Introduction
Intending to publish the ballad in the 1870
Poems
, DGR discussed the poem with William Bell Scott, his brother, and later with Swinburne. After having the ballad set in type in the Penkill Proofs, DGR wrote to Scott these interesting remarks: “The objection to ‘ail’ in ‘Dennis Shand’ I do not see. Certainly the signification of the word has nothing to do with being ‘able to complain.’ It simply means to ‘sicken’ or one might say ‘waste away.’ I am sure it might be found applied in much the same sense, if not in old poetry, in such poets as Coleridge, Scott, &c.—perhaps rather as regards waning light than waning shadow; but I confess it appears to me happily expressive of the gradual pining and weakening of shadows as the dawn comes on. Otherwise ‘fail’ might do instead, without resorting to what seems the most astounding suggestion of making my poor damsels ‘stale’! Really, Scotus, can you not see the universal grin that such a word would communicate to every studious mug that bent over my poetic page? Your suggestion of ‘Ann you once adored’ is so good and ingenious an one that I should be only too glad to adopt it if I did not happen to put a special value on the passage as it stands.

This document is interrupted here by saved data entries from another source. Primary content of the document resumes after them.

Calculated properties

rMS-RPBEl gives In1 La1 Y2 (I-4m2) a DOS near EF (about ±0.2 eV) of 1.243 states/eV per atom and an average vF of 2.534 10⁵ m/s.

DFT-r2SCAN predicts that selenium-site arsenic (site 1 of 3) in Cs2 Ge1 Se3 (C2/m) (1 in 18) has a total spin moment per cell of 1 Bohr magnetons and a largest local spin magnetic moment μ_spin of 0.416 Bohr magnetons.

r2SCAN+D3(BJ) predicts that selenium-site antimony (site 6 of 6) in Hf1 S1 Se3 Ti1 (P3m1) (1 in 18) has an a-axis lattice constant of 3.613 angstrom, a lattice parameter c of 24.14 angstrom, an average nearest-neighbor distance at the 3-coordinate dopant site of 2.890 angstrom and a volumetric strain based on volume per atom of -0.258 %.

DFT-HSE06 predicts that a neutral copper-on-palladium antisite (site 3 of 3) in Ca1 Cu6 Pd6 (C2/m) (26-atom cell) has a DOS near EF (about ±0.4 eV) of 0.227 states/eV per atom.

M05-2X predicts that Na substituting for Li in LiUO3 (R3c) (1 in 8) has a theoretical occupied-unoccupied gap of 7.909 eV, a total spin moment per cell of 8 Bohr magnetons and a largest local spin magnetic moment μ_spin of 1.034 Bohr magnetons.

MVS gives LiH2N (C2/c) an electron effective mass m* of 0.56 m₀.

DFT-PBEsol gives a neutral selenium-on-chromium antisite in Cr3 Se8 (R-3) (33-atom cell) a mean outward NN displacement Δr around the defect of 0.212 angstrom and a maximum displacement of a host atom from its unrelaxed position of 0.224 angstrom.

DFT-PBEsol gives a neutral gallium self-interstitial in Ba2 Ga4 In3 Sn1 (P-4m2) (30-atom cell, from the pure elements) (remark: doubtful) a formation enthalpy of 1.70 eV.

DFT-HSE06 predicts that the (110) surface of B2NP (Pmc21) (10.0 Å film) has a theoretical minimum vertical band gap of 2.153 eV.

HSE12s predicts that zinc-site germanium in hexagonal ZnTiO3 (1 in 8) (remark: doubtful) has a theoretical largest gap near EF of 2.760 eV. In experiments on undoped ZnTiO3 (R-3), the band gap is 3.1 eV.

DFT-HSE06 gives the (100) surface of SrScIn (P4/nmm) (9.8 Å film) a conduction band minimum below the vacuum level of 3.01 eV.

r2SCAN+D3(BJ)-ATM predicts that a neutral hafnium-on-scandium antisite (site 2 of 4) in Hf1 Mg1 O12 Sc6 (C2) (40-atom cell) has a total spin moment per cell of 1 Bohr magnetons and a largest local spin magnetic moment μ_spin of 0.191 Bohr magnetons.

DFT (LDA) gives the Ga3 La1(010) surface (C2/m) (10.6 Å film) a DOS near EF (about ±0.2 eV) of 0.418 states/eV per atom.

DFT-PBEsol gives a neutral palladium monovacancy in Cu1 Hf4 Pd1 (P4/mmm) (54-atom cell) a DOS near EF (about ±0.4 eV) of 0.645 states/eV per atom.

DFT-PBEsol predicts that a neutral phosphorus monovacancy in As1 P2 Rb2 (Fmmm) (30-atom cell) has a total spin moment per cell of 1 Bohr magnetons and a largest local spin magnetic moment μ_spin of 0.138 Bohr magnetons.

PET-OMat-S (machine-learned potential) predicts that the Cl3 K1 Mn1(100) surface (P4/mbm) (3.4 Å film) (remark: not the ground state) has a surface energy γ of 0.17 J/m2.

r2SCAN+D3(BJ) gives CaHfN2 (R-3m) a ΔEf of -1.90 eV/atom.

sX-LDA gives the (010) surface of LiSrAs (Pnma) (11.2 Å film) an ionization energy of 3.35 eV.

DFT-r2SCAN gives Au1 Hf4 Ir1 (P4/mmm) a DOS near EF (about ±0.2 eV) of 0.492 states/eV per atom.

r2SCAN+D3(BJ)-ATM predicts that the (10-10) surface of MoVC2 (P-3m1) (12.4 Å film) has a DOS near EF (about ±0.2 eV) of 0.649 states/eV per atom.

DFT-PBEsol gives Ag4 Ba2 In1 Sn3 (P-4m2) a DOS near EF (about ±0.4 eV) of 0.498 states/eV per atom.

MACE-MPA-0 (machine-learned potential) predicts that Ba1 Ge1 Ir1 O6 (P312) (remark: not the ground state) has a cell volume per atom of 15.3 Å3/atom.

DFT-r2SCAN gives gold-site nickel in As2 Au1 Cs5 (R-3m) (1 in 4) (remark: doubtful: the run may have ended in a false, metastable or unconverged electronic or spin state) a substitution energy E_sub of 1.52 eV.

r2SCAN+rVV10 gives S5 Se5 Sn4 Ta1 (Cm) a DOS near EF (about ±0.4 eV) of 0.128 states/eV per atom.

I don't wish the lady to be over-refined at all, though indeed even high-minded dames used to claw their maids' faces in those days I fancy. Besides she afterwards uses this very illness of the unlucky Ann as a screen to new proceedings, which I think one of the best touches in the ballad which after all only aims at being amusing—and perhaps just a little improper. ‘Dennis Shand’ was written at much the same time as the ‘Blessed Damozel,’ ‘My Sister's Sleep’ &c. and I confess I look back to it as an encouraging landmark of my mental condition in those early days, which I should find otherwise to have been discouragingly angelic” (see his letter of 28 September 1869,
Fredeman,
Correspondence
, 69. 165
). DGR later began to see the poem very differently, and he eventually withdrew it apparently because, as he later told Hall
Caine,
“It deals trivially with a base amour (it was written
very early), and is therefore really reprehensible to
some extent”
(see
Caine, 122
). He said much the same thing to
Swinburne in February 1870, when he decided against printing the poem
(see his letter of 21 February,
Fredeman,
Correspondence,
70. 31
), even though the latter thought highly of
the work (he called it
“brilliantly clever and rigorous”
:
see
Lang,
Swinburne's Letters
, V. 176
). The
poem was not published until WMR included it in his two-volume edition of 1904 (I. 80), and then collected thereafter. The supression
was unfortunate for this is one of the strongest works of pastiche
ballad produced by the Pre-Raphaelite circle—a genre they made
particularly their own.
The key to the poem's success is the way it manages to preserve its
tension to the end. For in the concluding dialogue between Lady Joan and
Earl Simon, one cannot be entirely sure if her deception controls the
scene, or if he is aware of the adultery and has his own treachery in
train, through the cup which he keeps insisting that she and Dennis
Shand should be the first to drink from. The drama of that sequence is
maintained brilliantly, first, because the ballad takes such a neutral
stance toward the three characters; and second, because the narrative lacunae
are so strategically placed. DGR's ballad implies all sorts of
possible readings of the people and the events, and caps these tensions
with its splendid indeterminate ending.
It is worth noting that the crucial passage releasing the ballad's final set of tensions,
stanza 17, was a late manuscript addition (see the corrected
copy of the poem in the Harry Ransom Research Center).